Today is Wednesday, Aug. 23, the 235th day of 2017. There are 130 days left in the year.
Today's Highlight in History:
On August 23, 1927, amid worldwide protests, Italian-born anarchists Nicola Sacco and Bartolomeo Vanzetti were executed in Boston for the murders of two men during a 1920 robbery.
On this date:
In 1305, Scottish rebel leader Sir William Wallace was executed by the English for treason.
In 1775, Britain's King George III proclaimed the American colonies to be in a state of "open and avowed rebellion."
In 1858, "Ten Nights in a Bar-room," a play by Timothy Shay Arthur about the perils of alcohol, opened in New York.
In 1913, Copenhagen's Little Mermaid statue, inspired by the Hans Christian Andersen story, was unveiled in the harbor of the Danish capital.
In 1914, Japan declared war against Germany in World War I.
In 1926, silent film star Rudolph Valentino died in New York at age 31.
In 1939, Nazi Germany and the Soviet Union agreed to a non-aggression treaty, the Molotov-Ribbentrop Pact, in Moscow.
In 1947, an audience at the Hollywood Bowl heard President Harry S. Truman's daughter, Margaret, give her first public concert as a singer (she had previously peformed on the radio).
In 1960, Broadway librettist Oscar Hammerstein (HAM'-ur-STYN') II, 65, died in Doylestown, Pennsylvania.
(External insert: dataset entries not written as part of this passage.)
Simulation summary

When aluminum on the gold site in AuCoCuIn [F$\bar{4}$3m] (doped with 12.5% aluminum) is calculated with LDA, the near-Fermi-level density of states (DOS, window half-width ≈ 0.4 eV) is 0.708 states/eV per atom.
We ran GGA-PBE on the NbTa$_5$ (100) surface [P2/m] (5.7 Å thick film) and found that its electron work function is 3.20 eV.
When a neutral interstitial oxygen atom in GaN$_4$ScY$_2$ [R3m] (32-site supercell) is calculated with LDA, the calculated width of the largest electronic gap close to E$_F$ is 0.532 eV and the calculated E$_{LUMO}$ − E$_{HOMO}$ is 0.532 eV.
We ran PW91 on TaV [Pm$\bar{3}$m] (remark: doubtful: it includes the strain energy of another functional's geometry) and found that its enthalpy of mixing ΔH$_{mix}$ with respect to pure Im$\bar{3}$m vanadium and Im$\bar{3}$m tantalum is 22.50 meV atom⁻¹.
We ran HSE on Al$_2$B$_{12}$CN$_{13}$ [P1] (near pair) and found that its calculated E$_{LUMO}$ − E$_{HOMO}$ is 2.438 eV.
We ran LDA on zinc on the magnesium site in ilmenite-type MgMnO$_3$ (1 out of 8) and found that its calculated width of the largest electronic gap close to E$_F$ is 1.482 eV and its calculated E$_{LUMO}$ − E$_{HOMO}$ is 1.482 eV.
When the CoMo (101) surface [P4/mmm] (17.0 Å thick film) is calculated with rVV10, the electron work function is 5.26 eV.
When Pt3Ni4 [C2/m] is calculated with GGA-PBE, the volume is 13.2 Å³/atom.
When neutral copper on the aluminum site (next to 12 Al) in Al$_7$Cu [Cmmm] (Cu-rich limit, 32-atom supercell) is calculated with PW91 (remark: doubtful: it includes the strain energy of another functional's geometry), the formation energy is -0.10 eV.
When H$_4$MgO$_4$Zn [C2/m] is calculated with HSE, the calculated width of the largest electronic gap close to E$_F$ is 4.975 eV and the calculated E$_{LUMO}$ − E$_{HOMO}$ is 4.975 eV.
When AsGaIn$_5$P$_2$Sb$_3$ [Pm] is calculated with PBE+D4 (remark: doubtful: it includes the strain energy of another functional's geometry), the E$_{form}$ is -0.06 eV/atom.
When BaSrTi2O6 [I4mm] is calculated with WC (remark: doubtful: it includes the strain energy of another functional's geometry), the BaTiO$_3$–SrTiO$_3$ mixing energy (P4mm endmembers as reference) is 8.425 meV atom⁻¹.
We ran PET-OMAD-S (machine-learned potential) on the AlAs$_3$In$_2$ (100) surface [I$\bar{4}$m2] (10.5 Å thick film) and found that its specific surface energy is 0.59 J/m2.
When Cs$_2$FI [P4/mbm] is calculated with vdW-DF-C09, the direction-averaged hole mass m$_h$ (harmonic mean) is 0.714 m_0.
We ran r²SCAN on PtSi$_4$Ti$_3$ [Pm] and found that its near-Fermi-level density of states (DOS, window half-width ≈ 0.4 eV) is 0.552 states/eV per atom.
When a neutral native zirconium interstitial in ordered Hf$_{0.25}$Zr$_{0.75}$O$_2$ [Pmm2] (24-site supercell) is calculated with SCAN, the calculated width of the largest electronic gap close to E$_F$ is 2.506 eV and the calculated E$_{LUMO}$ − E$_{HOMO}$ is 0.932 eV.
We ran SevenNet-l3i5 (machine-learned potential) on γ-CuTi and found that its volume is 14.4 Å³/atom. Experiment gives it a volume of 14.22 Å³/atom (diffraction).
When Mg5CdPb6O12 [I4mm] is calculated with GGA-PBE, the CBM effective mass is 0.35 m_0.
When the (110) surface of zinc-blende CdSe [F-43m] (6.4 Å film) is calculated with PBE+D3(BJ), the electron affinity (EA) is 4.07 eV. Experimentally, CdSe (wurtzite, P63mc) has an electron affinity of 4.95 eV (300 K).
When Al$_2$As$_3$Ga$_2$P [Fmm2] is calculated with HSE06+D4, the calculated VBM–CBM gap is 2.00 eV.
When the ordered Sn$_{0.5}$Si$_{0.5}$O$_2$ (010) surface [Cmmm] (9.6 Å thick film) is calculated with PW91 (remark: doubtful: it includes the strain energy of another functional's geometry), the specific surface energy is 1.21 J/m2.
We ran r²SCAN on the B20 NiSi (001) surface (13.4 Å thick film) and found that its specific surface energy is 0.86 J/m2.
When sulfur on the nitrogen site (site 4 of 4) in Hf$_3$N$_8$Pb$_3$ [Imm2] (1 out of 16) is calculated with GGA-PBE, the cell parameter a is 6.688 Å, the unit-cell parameter b is 6.674 Å, the c-axis lattice parameter is 9.692 Å, the mean distance between the dopant and its 4 nearest neighbours is 2.653 Å and the change in average atomic volume is 4.701 %.
We ran GGA-PBE on a neutral vacant oxygen site (6-fold site) in KNbO$_3$ [Amm2] (30-site supercell) (remark: doubtful) and found that its total spin moment m$_s$ of the cell is 0.397 μB and its maximum site-projected spin moment is 0.053 μB.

In 1973, a bank robbery-turned-hostage-taking began in Stockholm, Sweden; the four hostages ended up empathizing with their captors, a psychological condition now referred to as "Stockholm Syndrome."
In 1982, Lebanon's parliament elected Christian militia leader Bashir Gemayel president. (However, Gemayel was assassinated some three weeks later.)
In 1989, in a case that inflamed racial tensions in New York, Yusuf Hawkins, a 16-year-old black youth, was shot dead after he and his friends were confronted by a group of white youths in the Bensonhurst section of Brooklyn. (Gunman Joey Fama was convicted of second-degree murder and sentenced to life in prison; he will be eligible for parole in 2022.)